Abnormal Mean and standard deviation values for image dataset

I tried calculating the mean and standard deviation for an image dataset and I am getting very high values. If I am not wrong the values should be between 0 and 1.

def mean_std(loader):
    mean = 0.0
    std = 0.0
    total_images_count = 0
    for images, _ in loader:
        image_count_in_a_batch = images.size(0)
        images = images.view(image_count_in_a_batch, images.size(1), -1)
        mean += (images * 1.0).mean(2).sum(0)
        std += (images * 1.0).std(2).sum(0)
        total_images_count += image_count_in_a_batch
    mean /= total_images_count
    std /= total_images_count
    return mean, std

(tensor([112.1058, 126.2224,  79.7943]), tensor([49.5487, 50.0356, 43.0908]))

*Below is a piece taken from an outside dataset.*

K2GaCl4F [P4/mmm] was studied in r2SCAN+rVV10 shifted to the HSE06 gap, where its long-wavelength refractive index equals 1.63, its ε∞ equals 2.65, its optical constant n at 589 nm equals 1.65, its static electronic birefringence equals 0.074, its birefringence (λ = 589 nm) equals 0.081 and its reciprocal dispersive power equals 49. Within r²SCAN, La4Co2Ag [#63] is found to have an interband part of Im ε(ω) at a photon energy of 0.5 eV of 80, an interband part of Im ε(ω) at a photon energy of 0.75 eV of 60, an interband part of Im ε(ω) at a photon energy of 1 eV of 54, an interband part of Im ε(ω) at a photon energy of 1.25 eV of 36, an interband part of Im ε(ω) at a photon energy of 1.5 eV of 29 and an interband part of Im ε(ω) at a photon energy of 2 eV of 19. La2Br5 [P21/m] was studied in r2SCAN+rVV10, where its mean atoms-in-molecules (AIM) charge on La equals 1.76 e and its mean atoms-in-molecules (AIM) charge on Br equals -0.70 e. Within r²SCAN, Ca2PtCu3Ga4 [#115] is found to have a width of the hyperbolic frequency range of 0.00 eV and a mean imaginary dielectric constant ε₂ due to interband transitions at wavelengths of 800 to 2500 nm of 46. SrPd3P2 [#12] was studied in r²SCAN, where its interband part of Im ε(ω) at a photon energy of 3 eV equals 7.9 and its interband part of Im ε(ω) at a photon energy of 5 eV equals 5.8. Within r²SCAN, NaHg6In [#65] is found to have a spectral position of the reflectivity minimum of 580 nm and a minimum reflectance of the dip of 58 %. Within r²SCAN, La3Ag4P4O2 [#139] is found to have a bulk modulus of 82 GPa. Within r²SCAN, Na3MnAs2 [#72] is found to have an electric field gradient Vzz at Mn of -1.41 ×10²¹ V/m², a η of the EFG at Mn of 0.46, a magnitude of e²qQ/h at the Mn site of 11.2 MHz, a frequency of the uppermost Mn NQR line of 3.24 MHz, an electric field gradient Vzz at As of -5.15 ×10²¹ V/m² and a η of the EFG at As of 0.43. ordered Hf2.5Zr0.5N2 [#12] was studied in r²SCAN, where its reflectance at 450 nm equals 51 %, its reflectance at 550 nm equals 54 %, its reflectance at 633 nm equals 55 % and its reflectance at 650 nm equals 55 %. Within r2SCAN shifted to the HSE06 gap, KPuMo2O8 [#164] is found to have a long-wavelength refractive index of 1.88, an ε∞ of 3.54, an optical constant n at 589 nm of 1.97, a static electronic birefringence of 0.007, a birefringence (λ = 589 nm) of 0.034 and a photon energy at which the direct absorption coefficient reaches 1 μm⁻¹ of 2.73 eV. BaZn2Ga2 [#139] was studied in r²SCAN, where its interband part of Im ε(ω) at a photon energy of 0.5 eV equals 30, its interband part of Im ε(ω) at a photon energy of 0.75 eV equals 17, its interband part of Im ε(ω) at a photon energy of 1 eV equals 19, its interband part of Im ε(ω) at a photon energy of 1.25 eV equals 33, its interband part of Im ε(ω) at a photon energy of 1.5 eV equals 32 and its interband part of Im ε(ω) at a photon energy of 2 eV equals 12. Within r2SCAN shifted to the HSE06 gap with spin–orbit coupling, KHgTlSe [#216] is found to have a long-wavelength refractive index of 3.39, an ε∞ of 11.5, an optical constant n at 589 nm of 4.64, a photon energy at which the direct absorption coefficient reaches 1 μm⁻¹ of 1.25 eV, a calculated onset–gap separation (E_onset − E_gap) of 0.00 eV and a photon energy at which the direct absorption coefficient reaches 10 μm⁻¹ of 1.81 eV. Y3RuBi [#11] was studied in r2SCAN+rVV10, where its Y 4d PDOS per atom integrated over occupied states equals 2.0, its Y 4d-band center vs. EF (occupied states) equals -1.82 eV, its Ru 4d PDOS per atom integrated over occupied states equals 7.5, its Ru 4d-band center vs. EF (occupied states) equals -1.99 eV, its Bi 6s PDOS per atom integrated over occupied states equals 1.6 and its Bi 6s-band center vs. EF (occupied states) equals -11.17 eV. Within r²SCAN, Ba5Ge2Sb [I4/mcm] is found to have an interstitial electron count per f.u. of 0.19. Ti2Nb6Ru [#12] was studied in r²SCAN, where its abs. cross section per particle volume (small sphere in water, 400–700 nm) equals 12 μm²/μm³ and its abs. cross section per particle volume (small sphere in water, 700–1350 nm) equals 3.8 μm²/μm³. LaNi2Ge2 [#129] was studied in r²SCAN, where its mean imaginary dielectric constant ε₂ due to interband transitions at wavelengths of 800 to 2500 nm equals 30. Within r²SCAN, CaPt2Zn3 [#191] is found to have an ε′(633 nm) of -12 and an imaginary part of the dielectric constant at a wavelength of 633 nm of 11. Pd3B [#62] was studied in r²SCAN, where its Pd 4d PDOS at EF (states/eV/Pd atom) equals 0.28 and its B 2p PDOS at EF (states/eV/B atom) equals 0.27. Within r²SCAN, Ti2Rh5Al [#55] is found to have a ΔEf of -0.91 eV/atom. Within HSE, La4BiCl5 [C2/m] is found to have a maximum magnitude of the atomic-sphere moment μ(La) of 0.21 Bohr magnetons. Ca2Ni2Au [Immm] was studied in r²SCAN, where its Ni 3d PDOS per atom integrated over occupied states equals 9.1, its Ni 3d-band center vs. EF (occupied states) equals -1.44 eV, its Au 5d PDOS per atom integrated over occupied states equals 9.8 and its Au 5d-band center vs. EF (occupied states) equals -5.04 eV. Within r2SCAN+rVV10, RhTi2Se6 [#12] is found to have a ΔEf of -1.01 eV/atom. Yb2Zn(SO4)2(TeO3)2 [#2] was studied in r²SCAN, where its mean atoms-in-molecules (AIM) charge on Yb equals 2.28 e, its mean atoms-in-molecules (AIM) charge on Zn equals 1.42 e, its mean atoms-in-molecules (AIM) charge on Te equals 2.41 e, its mean atoms-in-molecules (AIM) charge on S equals 4.11 e and its mean atoms-in-molecules (AIM) charge on O equals -1.36 e. GdInF6 [#225] was studied in HSE, where its calculated band gap equals 7.95 eV.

I can’t seem to find the mistake in this. Any help would be appreciated!

If you are using normalized inputs in this range, then the mean should be expected in this range, too.
However, based on your values I would guess that your inputs might be raw pixel values in [0, 255].

1 Like

Since I am using albumentation library, I had to specify the max_pixel_value in the normalize function. It’s working fine now. Thank you!

I have a question here.
When I want to take the mean and standard deviation value of my dataset, should I take all the data, or do I just have to take the training part?

The Ideal protocol is to use only the training data to calculate the mean and std.

1 Like

and the use this in normalization of all parts?

yes, you are right. Use the mean, std from the training set to normalize validation, test, dev sets of data, if any.

1 Like

thank you for your explination